# Why does Ed25519 scalar multiplication allow values larger than the subgroup order?

The GeScalarMultBase function is documented like so. From the way it is documented we see that it expects a little-endian value and has a precondition that constrains the range it accepts.

// GeScalarMultBase computes h = a*B, where
//   a = a+256*a+...+256^31 a
//   B is the Ed25519 base point (x,4/5) with x positive.
//
// Preconditions:
//   a <= 127
func GeScalarMultBase(h *ExtendedGroupElement, a *byte) {


My understanding of elliptic curves has me thinking that the range of accepted values for scalar point multiplication should be in [0, subgroup_order]. While it could accept larger values since $$(n+x)G = xG \pmod n$$ it would be wasteful computationally so I'd expect the function to constrain it to the subgroup order or always mod it before using it.

curve_order 2**255 - 19
subgroup_order 2**252 + 27742317777372353535851937790883648493


Comparing these to what that method documentation says:

# hex in little-endian
curve_order: 0xdefffffffffffffffffffffffffffffffffffffffffffffffffffffffffffff7
subgroup_order: 0xde3d5fc5a13621856dc97f2aed9fed4100000000000000000000000000000001
GeScalarMulBase states: a <= 127 (0xf7)
curve_order: 0xf7 (127)
subgroup_order: 0x01 (16)


Since we are working in little-endian, byte 31 is the most significant byte and we see from the documentation that the function enforces it is less than 127, which maps to the curve order.

This seems to indicate it accepts values in the range of [0, curve_order] instead of my expectation of [0, subgroup_order].

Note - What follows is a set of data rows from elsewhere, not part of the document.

# Charges and bonding: Pd2SCl6, polymorph S4

Calculated with VASP (r²SCAN+rVV10, r²SCAN and HSE06).

The nominal charges in Pd2SCl6 are Pd +4, S -2 and Cl -1.

Charges and bonding of Pd2SCl6 in polymorph S4
Structure: S4 (P-1), 18 atoms
Method: Bader basins of the density in r²SCAN with rVV10, by critic2

Bader charges (e) and basin volumes (Å³), as each element's mean (± is the change with lighter settings and to HSE06, and at least 0.01)
Pd: +0.65 ± 0.01, nominal charge +4, volume 18.6, sites from +0.61 to +0.71
S: +0.56 ± 0.02, nominal charge -2, volume 18.1
Cl: -0.31 ± 0.01, nominal charge -1, volume 27.9, sites from -0.45 to -0.15
Nominal charges are assumed with the formula, for every polymorph alike, and need not be this structure's oxidation states

Hirshfeld charges (e), as each element's mean
Pd +0.33, S +0.16, Cl -0.14

Least density on the line between neighbours (e/Å³), as a mean, with their mean distance and the ELF there
S–Cl: 1.07 at 2.03 Å, ELF 0.79
Pd–S: 0.86 at 2.19 Å, ELF 0.43
Pd–Cl: 0.58 at 2.33 Å, ELF 0.26

Range of the smooth density's electrostatic energy at the nuclei, among each element's sites (eV; not core levels: no exchange, correlation or one-centre terms)
Pd 0.42, S 0.00, Cl 1.87

Wall time and hardware
Rough PBE steps, only to start the orbitals (for the charges), in VASP at 600 eV, 18 atoms of S4 (P-1), 26 k-points, 101 bands: 147 s on 16 CPU cores (AMD EPYC)
r²SCAN+rVV10, self-consistent (for the charges), in VASP at 600 eV, 18 atoms of S4 (P-1), 26 k-points, 101 bands: 239 s on 16 CPU cores (AMD EPYC)
r²SCAN+rVV10, ELF of converged orbitals (for the charges), in VASP at 600 eV, 18 atoms of S4 (P-1), 26 k-points, 104 bands: 9 s on 16 CPU cores (AMD EPYC)
Rough PBE steps, only to start the orbitals (for the charges' error bars), in VASP at 500 eV, 18 atoms of S4 (P-1), 4 k-points, 101 bands: 19 s on 16 CPU cores (Intel(R) Xeon(R) Processor)
r²SCAN, self-consistent (for the charges' error bars), in VASP at 500 eV, 18 atoms of S4 (P-1), 4 k-points, 101 bands: 30 s on 16 CPU cores (Intel(R) Xeon(R) Processor)
HSE06, self-consistent from converged r²SCAN orbitals (for the charges' error bars), in VASP at 500 eV, 18 atoms of S4 (P-1), 4 k-points, 96 bands: 202 s on 16 CPU cores (Intel(R) Xeon(R) Processor)
Bader basins in critic2, 18 atoms of S4 (P-1), grid 96×108×160: 5.0 s with 16 CPU threads (AMD EPYC)
Hirshfeld charges in critic2, 18 atoms of S4 (P-1), grid 96×108×160: 7.0 s with 16 CPU threads (AMD EPYC)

Is my understanding of what's happening accurate? If so, is there a particular reason this allows values larger than the subgroup order?

Actually, that's not the case - the point multiplication $$xG$$ is well-defined for all integer values of $$x$$.
While it could accept larger values since $$(n+x)G=xG$$, it would be wasteful computationally so I'd expect the function to constrain it to the group order or always mod it before using it.
If someone were to implement the point multiplication $$xG$$ in the straight-forward manner (where $$x$$ is a number between $$0$$ and $$n$$), they might notice that, some of the time, $$x$$ was fewer than 252 bits - in that case, they might be tempted to skip those iterations of the point multiplication logic (and so speed things up slightly). That might sound like a nice optimization, however that introduces a (small) timing leak (as the time taken depends on secret data), and Dan really wants to avoid any such leakage.
By ensuring that $$x$$ is a number between $$2^{254}$$ and $$2^{254}+n$$ (and thus is a fixed number of bits), any such optimization is far less straight-forward (and so far less likely to occur to our well-meaning implementator)